Note: Seaborn comes pre-loaded with datasets such as tips, iris, and so on, but for the purposes of this tutorial, we will load these datasets using Pandas.
Example:

# importing packages
import seaborn as sns
import matplotlib.pyplot as plt
import pandas as pd


# reading the database
data = pd.read_csv("tips.csv")

# draw line plot
sns.lineplot(x="sex", y="total_bill", data=data)

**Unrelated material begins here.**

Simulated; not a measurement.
{"formula": "Fr2KAmCl6", "space_group": "Fm-3m", "property": "electric field gradients and quadrupole couplings", "method": {"name": "r²SCAN+rVV10", "program": "dft", "known_error": "In our tests on 74 crystals, none a known magnet or with a U, 83 quadrupole couplings lay typically 10% from the measured ones, but small ones can be far off, and in four salts with nearly degenerate d orbitals Fe's Mössbauer splittings were mostly 1.6 to 3 times too large."}, "notes": ["The gradients are for atoms at rest. Vzz is the tensor's principal value of largest size. A coupling is the size of eQVzz/h, for the isotope's tabulated quadrupole moment Q (Stone, IAEA, INDC(NDS)-0833, 2021).", "Spin–orbit coupling is left out, which can move the gradients at and beside Am. In our tests it moved some heavy elements' by next to nothing, and Bi's in Bi₂Se₃ by over half.", "We haven't compared a gradient at Fr with measurement, so the known error doesn't cover it.", "The gradients are those of the magnetic state, whose order, uneven filling of the orbitals or slight distortion can give a site a gradient or an asymmetry that the structure's symmetry forbids. Where it makes a site's atoms differ, the largest is given. An NQR line leaves out the hyperfine field of that order, which would split it.", "The remaining notes are on the crystal's structure and ground state.", "Nearly all the compounds of Am and Fr from which the hull is built are copies of like elements' compounds, so a missing competing phase is likelier than usual.", "A partly filled 5f shell has several states in r²SCAN, and a calculation can end in one that is up to 0.1 eV per atom above the lowest, with another gap and another ranking of the magnetic orders. In our tests against measurement, r²SCAN bound trivalent americium too weakly, by about 0.8 eV for each Am atom, and tetravalent by 0.4. So it can make americium divalent where it really isn't.", "The ground state's moments on americium are the spins alone, without the orbital moments that spin–orbit coupling brings. In trivalent americium, the usual kind, the orbital moment cancels the spin, so americium may really have no moment.", "r²SCAN puts the filled 5f levels of americium too high and the empty ones too low, so the real gap may be much wider than r²SCAN's, as it was by 1.5 to 2 eV in our tests of three dioxides.", "With spin–orbit coupling a gap in r²SCAN+rVV10 is usually too narrow, so it needn't be nearer the real one than the gap without.", "r²SCAN+rVV10 can choose the wrong magnetic order, or give one to a crystal that really has none."], "caution": "The crystal's structure or ground state is in some doubt; see the notes after the results.", "values": {"sites": {"Fr": {"Vzz_1e21_V_per_m2": -0.84, "asymmetry": 0.0}, "K": {"Vzz_1e21_V_per_m2": 0.13, "asymmetry": 0.0, "isotope": "39K", "quadrupole_coupling_size_MHz": 0.189, "highest_NQR_line_MHz": 0.095}, "Am": {"Vzz_1e21_V_per_m2": null}, "Cl": {"Vzz_1e21_V_per_m2": 1.98, "asymmetry": 0.27, "Vzz_axis": "at 13° to its shortest bond (to Am)", "isotope": "35Cl", "quadrupole_coupling_size_MHz": 3.9, "highest_NQR_line_MHz": 1.97}}}, "structure": {"cell": {"a": 11.238}, "sites": [["Fr", "8c", 0.25, 0.25, 0.25], ["K", "4a", 0, 0, 0], ["Am", "4b", 0.5, 0.5, 0.5], ["Cl", "24e", 0.2609, 0, 0]], "relaxed_in": "r²SCAN+rVV10", "starting_structure": "a guess, made by putting other elements into another crystal's structure, with its cell estimated from like compounds, by learned potentials and a fit to DFT's volumes"}, "ground_state": {"method": "r²SCAN+rVV10", "program": "dft", "energy_above_hull_meV_per_atom": 12, "magnetic_order": "ferromagnetic", "kind_of_order_is_decided_in_this_method": false}, "notes_on_the_results": {"notes": ["In 10²¹ V/m², Vzz comes out as +2.65 (asymmetry 0.00) at Am. That isn't given as a value, since the f shell may be partly filled, and this calculation can't be relied on for which of its orbitals are filled.", "By Löwdin's projections, Cl's p orbital along the axis of Vzz holds 1.82 electrons, and the two across it 1.88 each on average. These counts move charge from anions to cations, so they compare only between sites with like neighbours, and to about 0.03 electron. In our tests an imbalance of under 0.2 electron followed the gradient poorly.", "The remaining notes are on the crystal's structure and ground state.", "The magnetic order is undecided, since the lowest states are too close to rank with confidence. The spins lie 7.9 Å or more apart and hardly couple, so they would be paramagnetic at all but the lowest temperatures.", "A distortion to a lower symmetry strains the crystal by up to 1.5%, which is averaged out in the structure that is given."]}, "run_times": {"this_property": ["r²SCAN+rVV10 single point with electric field gradients (10 atoms, 5×5×5 k-mesh, spin-polarised): 31 s on 16 vCPUs (Intel Xeon).", "r²SCAN+rVV10 single point (10 atoms, 5×5×5 k-mesh, spin-polarised): 35 s on 16 vCPUs (Intel Xeon).", "Together these used 18 vCPU-minutes."]}}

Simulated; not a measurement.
{"formula": "ZrNbFe4", "space_group": "F-43m", "property": "relaxed structure and formation energy", "method": {"name": "r²SCAN", "program": "our DFT code", "known_error": "On magnetic metals in our tests, it missed measured formation enthalpies by 0.08 eV per atom and volumes by 2% on average. Its competing phases and elements may have used any of our builds. Put on one zero, their energies agreed within 0.13 meV per atom in nine of ten, but about one magnetic run in fifty ended in another state."}, "notes": ["A learned potential took the relaxation's first steps, and DFT finished it. No distortion of lower symmetry was looked for, except any that an order of spins or orbitals brings, so the crystal may be unstable against one.", "The hull is built from a list of measured and predicted phases of these elements, in the same method. Most of those were relaxed by a learned potential and then loosely by DFT, which in a few left the potential's cell as it was.", "In our tests the cohesive energies of 22 transition metals missed by 0.4 eV per atom on average, and a compound carries its elements' errors in proportion.", "The states at the Fermi level are averaged over about 0.1 eV.", "The formation energy is relative to ω-Zr (lower in r²SCAN than its usual form), bcc Nb and ferromagnetic bcc Fe.", "The relaxed crystal is itself among the listed phases, one from the Materials Project.", "r²SCAN puts the magnetic metals Cr, Fe and Co too low in energy beside many of their compounds, so one that has been made can seem unstable, most of all where that element is among its competing phases. In our tests, the formation energies of CoSb, Co₂P, Zr₂Co, HfCo₂, FeGe, FeSi and Cr₃Si lay about 0.1 to 0.2 eV per atom above measured ones, but those of Pt's alloys with Cr or Fe (CrPt₃, FePt, FePt₃ and Fe₃Pt) lay about as far below.", "r²SCAN can give a metal moments that are too large, or that the real one lacks, and can choose the wrong order."], "values": {"formation_energy_eV_per_atom": -0.087, "energy_above_hull_meV_per_atom": 28, "cohesive_energy_eV_per_atom": 5.22, "band_gap_eV": 0.0, "states_at_fermi_level_per_eV_per_atom": 0.84, "unenhanced_sommerfeld_coefficient_mJ_per_K2_per_mol_of_atoms": 1.98, "density_g_per_cm3": 7.89, "volume_Å3_per_atom": 14.29, "magnetic_order": "ferrimagnetic", "kind_of_order_is_decided_in_this_method": true, "net_moment_μB_per_formula_unit": 7.59, "dimensions_of_bonding": 3, "is_polar": false, "nearest_neighbours_Å": {"Fe–Fe": 2.47, "Nb–Fe": 2.9, "Zr–Fe": 2.9}, "neighbours": {"Zr": "12 Fe at 2.90 Å and 4 Nb at 3.03 Å", "Nb": "12 Fe at 2.90 Å and 4 Zr at 3.03 Å", "Fe": "6 Fe (3 at 2.47 and 3 at 2.48 Å), 3 Nb at 2.90 Å and 3 Zr at 2.90 Å [icosahedron]"}, "lowest_mixture_of_other_formulas": [{"formula": "Nb6Fe7", "space_group": "R-3m", "share_of_atoms": 0.361, "formation_energy_eV_per_atom": -0.033, "structure_is_from": "the Materials Project"}, {"formula": "ZrFe2", "space_group": "Fd-3m", "share_of_atoms": 0.361, "formation_energy_eV_per_atom": -0.199, "structure_is_from": "the Materials Project"}, {"formula": "ZrFe5", "space_group": "F-43m", "share_of_atoms": 0.278, "formation_energy_eV_per_atom": -0.113, "structure_is_by_analogy": true}], "energy_above_that_mixture_meV_per_atom": 28}, "structure": {"cell": {"a": 6.999}, "sites": [["Zr", "4a", 0, 0, 0], ["Nb", "4c", 0.25, 0.25, 0.25], ["Fe", "16e", 0.6248, 0.6248, 0.6248]], "relaxed_in": "r²SCAN", "before_relaxation": {"source": "a calculated one from the Materials Project", "space_group": "F-43m", "cell": {"a": 7.002}, "sites": [["Zr", "4a", 0, 0, 0], ["Nb", "4c", 0.25, 0.25, 0.25], ["Fe", "16e", 0.6249, 0.6249, 0.6249]]}}, "repeats": [{"of": "relaxation and ground state", "report": ["VASP relaxed ZrNbFe₄ again in r²SCAN, from our DFT code's structure but with its own starting spins, with VASP's own PAW files and energies of the elements. Our DFT code's values are in brackets.", "It has space group F-43m, with a = 6.994 Å (6.999 Å).", "Formation energy: −0.090 eV per atom (−0.087).", "Volume: 14.26 Å³ per atom (14.29).", "Gap: 0.00 eV (0.00).", "Net moment: 7.54 μB per formula unit (7.59).", "Largest site moment: 2.49 μB (2.50).", "Magnetism: ferrimagnetic, with a net moment of 7.54 μB per formula unit (μ₀M = 1.028 T). The moments within atomic spheres, whose radii are about 0.4 of each atom's shortest bond and so grow with it, are Zr −0.51, Nb −0.82, Fe 2.49 μB.", "This is the lowest state found from nine collinear starts. On the structure relaxed from parallel spins, rougher runs with fewer k-points give the states these energies in meV per Fe, by the share of Fe–Fe pairs that are opposed: parallel on Fe with Zr and Nb opposed, 0; 1/4 at 2.47 Å and half at 4.28 Å, +72; 1/3 at 2.47 Å and 2/3 at 4.28 Å, +143; 2/3 at 2.47 Å and 1/3 at 4.28 Å, +290. With each relaxed and with the full k-points, the best other state whose large spins aren't parallel lies 68 meV per Fe higher. The list leaves out further states, from +78 up."], "run_times": {"this_calculation": ["The learned potential PET-OMat, finite-difference Hessian to precondition DFT's relaxation, 3 runs: from 9 s (12 atoms) to 10 s (6 atoms) on 4 vCPUs (AMD EPYC), summing to 28 s."]}}], "notes_on_the_results": {"notes": ["Another structure of this formula, one from the Materials Project in space group P-3m1, lies 16 meV per atom below the crystal. That structure has a formation energy of −0.103 eV per atom and 14.3 Å³ per atom, and is listed with 12 atoms in its primitive cell. On its own mesh of k-points, that structure's gap is zero in r²SCAN."]}, "run_times": {"relaxation_and_ground_state": ["Our DFT code, r²SCAN single point, 2 runs (6 atoms, spin-polarised): 5 s (5×5×5 k-mesh) and 12 s (8×8×8 k-mesh, light settings) on 4 vCPUs.", "Our DFT code, r²SCAN relaxation, 3 runs (spin-polarised): from 25 s (6 atoms, 8×8×8 k-mesh, 5 steps) to 3.0 min (12 atoms, 256 k-points, 6 steps) on 4 vCPUs, summing to 4.2 min.", "Our DFT code, r²SCAN single point, 9 runs: from 4 s (6 atoms, 8×8×8 k-mesh, light settings) to 38 s (12 atoms, 500 k-points, spin-polarised) on 4 vCPUs, summing to 3.5 min.", "Our DFT code, r²SCAN single point (12 atoms, 256 k-points, spin-polarised, light settings): 13 s on 16 vCPUs (AMD EPYC).", "Our DFT code, r²SCAN single point with band energies (6 atoms, 1,024 k-points, bands at 96 k-points, spin-polarised): 12 s on 4 vCPUs (AMD EPYC 9R45).", "Together these used 36 vCPU-minutes."]}}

# setting the title using Matplotlib
plt.title('Title using Matplotlib Function')

plt.show()


OUTPUT:

Scatter Plot

The scatterplot() method is used to create a scatter plot. This is similar to Matplotlib, but it requires additional argument data.
Example:

# importing packages
import seaborn as sns
import matplotlib.pyplot as plt
import pandas as pd

# reading the database
data = pd.read_csv("tips.csv")

sns.scatterplot(x='day', y='tip', data=data,)
plt.show()

OUTPUT:

If you want to color each point of this plot according to the sex, you'll find it difficult to do so with Matplotlib. However, in a scatter plot, it is possible to do so using the hue argument.
Example:

import seaborn as sns
import matplotlib.pyplot as plt
import pandas as pd

# reading the database
data = pd.read_csv("tips.csv")

sns.scatterplot(x='day', y='tip', data=data,
hue='sex')
plt.show()

OUTPUT:

Line Plot

The lineplot() method was used to create a line plot in Seaborn. In this case, we can only pass the data argument.
Example:

# importing packages
import seaborn as sns
import matplotlib.pyplot as plt
import pandas as pd


# reading the database
data = pd.read_csv("tips.csv")

sns.lineplot(x='day', y='tip', data=data)
plt.show()

EXAMPLE :

# importing packages
import seaborn as sns
import matplotlib.pyplot as plt
import pandas as pd


# reading the database
data = pd.read_csv("tips.csv")

# using only data attribute
sns.lineplot(data=data.drop(['total_bill'], axis=1))
plt.show()

OUTPUT:

Bar Plot

The barplot() method in Seaborn can be used to create a bar plot.
Example:

# importing packages
import seaborn as sns
import matplotlib.pyplot as plt
import pandas as pd


# reading the database
data = pd.read_csv("tips.csv")

sns.barplot(x='day',y='tip', data=data,
hue='sex')

plt.show()

OUTPUT :

Histogram

Seaborn's histogram can be plotted using the histplot() function.
Example:

# importing packages
import seaborn as sns
import matplotlib.pyplot as plt
import pandas as pd


# reading the database
data = pd.read_csv("tips.csv")

sns.histplot(x='total_bill', data=data, kde=True, hue='sex')

plt.show()

OUTPUT:

After looking at all of these plots, you've probably noticed that customizing plots with Seaborn is a lot easier than with Matplotlib. Because it is built on matplotlib, we can use matplotlib functions while using Seaborn.

Conclusion

In this tutorial, we plotted the tips dataset using two different Python plotting modules, Matplotlib and Seaborn. Each module displayed the plot in its own distinct manner, and each has its own set of features. Matplotlib provides more flexibility, but at the expense of writing more code, whereas Seaborn, as a high-level language, allows one to achieve the same goal with less code. Depending on the task at hand, each module can be used.